State Rep. Calvin Smyre (D), dean of the Georgia House, also spoke at the hearing and argued that significantly decreasing early-voting options on the weekends would limit one of the voting options that people of color use most. According to Fair Fight Action, a voting rights group in Georgia, Black voters make up about 30 percent of Georgia’s electorate, but made up nearly 37 percent of Sunday voters in 2020.
“I know when you cut back on the early voting, it disproportionately affects and harms voters of color who have the highest rate of weekend voting,” Smyre said. “And Section 12 of the bill, when you eliminate some form of Saturday and Sunday voting, it appears to me once I looked at it and kind of added it up, it looks like you can almost cut 108 or 110 total available hours of early voting.
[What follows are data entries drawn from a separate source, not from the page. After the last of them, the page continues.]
Computed values

Compound & Case & Functional & Remark & Result \\
\hline
O-site vacancy in 1:1 Ga:Zn amorphous oxide (cation atomic ratio) & structure 7, 162 atoms per cell & HSE06 & a learned potential made the glass; not checked against measurements & percolation threshold energy for long-range hopping above the most stable site, charge state +2 1.82 eV \\
V_O in amorphous In-Ga-Zn-O (In:Ga:Zn = 3:1:1 at. ratio) & structure 3, 168 atoms per cell & HSE06 (relaxed in HSE06) & a learned potential made the glass; not checked against measurements; the highest saddle's energy is only estimated & percolation threshold energy for long-range hopping above the most stable site, charge state +2 1.48 eV \\
O-site vacancy in 2:1 In:Zn amorphous oxide (cation atomic ratio) & structure 7, 168 atoms per cell & r²SCAN & a learned potential made the glass; not checked against measurements; corrected for the glass's own relaxation & percolation threshold energy for long-range hopping above the most stable site, charge state +2 1.07 eV \\
O-vacancy defect in amorphous In$_{2}$O$_{3}$ & structure 3, 180 atoms per cell & r²SCAN & a learned potential made the glass; not checked against measurements & percolation threshold energy for long-range hopping above the most stable site, charge state +2 1.17 eV \\
interstitial H in amorphous In-Ga-Zn oxide (In:Ga:Zn = 3:2:1) & 174-atom sample no. 8 & HISS & a learned potential made the glass; the activation energy is too high, to judge by measurements & percolation threshold energy for long-range hopping above the most stable site, charge state +1 1.19 eV \\
O-vacancy defect in amorphous Ga$_{2}$O$_{3}$ & structure 6, 180 atoms per cell & r²SCAN & a learned potential made the glass; not checked against measurements; corrected for the glass's own relaxation & percolation threshold energy for long-range hopping above the most stable site, charge state +2 1.82 eV \\
V_O in amorphous In-Ga-Zn-O (In:Ga:Zn = 1:2:1 at. ratio) & structure 8, 171 atoms per cell & HSE06 & a learned potential made the glass; not checked against measurements; the highest saddle's energy is only estimated; corrected for the glass's own relaxation & percolation threshold energy for long-range hopping above the most stable site, charge state +2 1.34 eV \\
a-InGaZnO$_{4}$ with interstitial H & structure 3, 168 atoms per cell & HSE06 & a learned potential made the glass; the activation energy is too high, to judge by measurements & percolation threshold energy for long-range hopping above the most stable site, charge state +1 1.68 eV \\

| Crystal | Method | Remark | Perpendicular height of the F atom above the sheet's outermost atomic plane for q = +1 [angstrom] | Bader partial charge on the F atom, cell charge +1 [e] | M$_{tot}$ (spin only, q = -1) [Bohr magnetons] | Shortest F–Zr bond length, charge state -1 [angstrom] | Perpendicular height of the F atom above the sheet's outermost atomic plane for q = -1 [angstrom] | Bader partial charge on the F atom, cell charge -1 [e] |
|---|---|---|---|---|---|---|---|---|
| F adatom on freestanding monolayer 1T-ZrS$_{2}$ | DFT-HSE06 | such sites, shapes and spins missed their lab check | 1.47 | -0.67 | 0.0 | 1.92 | 1.26 | -0.70 |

And to me that will have a disproportionate effect on segments of our community.”
Republicans in other states have made efforts to make voting on Sundays difficult and have attracted criticism from Black voters. In 2013, North Carolina Republicans eliminated Sunday voting — the state’s Souls to the Polls program — before the U.S. Court of Appeals for the 4th Circuit struck down the move for targeting Black voters “with almost surgical precision.” But some aspects of the bill remained in place and could have had an effect on Black voter turnout.
Black voter turnout in 2016 and 2020 was lower in North Carolina than in 2008 and 2012, said Asher Hildebrand, a professor at the Duke University Sanford School of Public Policy. But he said that multiple factors could have influenced that, including the fact that Barack Obama, America’s first Black president, was no longer on the ballot.
“The fact of the matter is it’s hard to draw direct causal links because there are so many other factors at play, but that doesn’t mean that links don’t exist,” Hildebrand said. “And it certainly seems that North Carolina has had some unique declines (in Black voter turnout) that some states haven’t experienced.”
In North Carolina, individual counties now have more control over voting procedures, making it more difficult in some places in the state than others to vote. And other laws that voting rights activists argue are designed to make it more difficult for Black Americans to vote — like a law requiring voters to have photo identification — are still on the books.
For some Black Georgia voters, measures to get rid of voter outreach efforts that are popular with Black Christians feel like a direct attack on the Black church — a group that was fundamental in helping elect Biden in the historically conservative state and send two Democrats to the Senate.
The Rev. Timothy McDonald III told the Associated Press that Republicans are specifically trying to suppress the “power” that the Black church has shown in recent elections. But the pastor of Atlanta’s First Iconium Baptist Church, which participated in Souls to the Polls, predicted that Republican attacks on the politics of the Black church will ultimately be unsuccessful because of the community’s “ability to adapt.”
“The reason we have survived so much as a people in this country certainly has to do with the Black church and our ability to adapt,” he said. “If we can adapt to slavery, if we can adapt to lynching, if we can adapt to Jim Crow, we can adapt to a group of Republicans trying to cause us not to be able to vote.”
According to the Brennan Center for Justice at the New York University School of Law, more than 100 bills have been introduced in nearly 30 states aimed at restricting voting rights in the 2021 legislative session. And many of those states are completely under GOP control, meaning that legislation is likely to pass in many cases. That could present real obstacles for those hoping to defeat those laws. But presenting obstacles does not necessarily guarantee defeat. And one of the conflicts that this political moment appears to have exacerbated is the cultural war between Republicans and the Black church.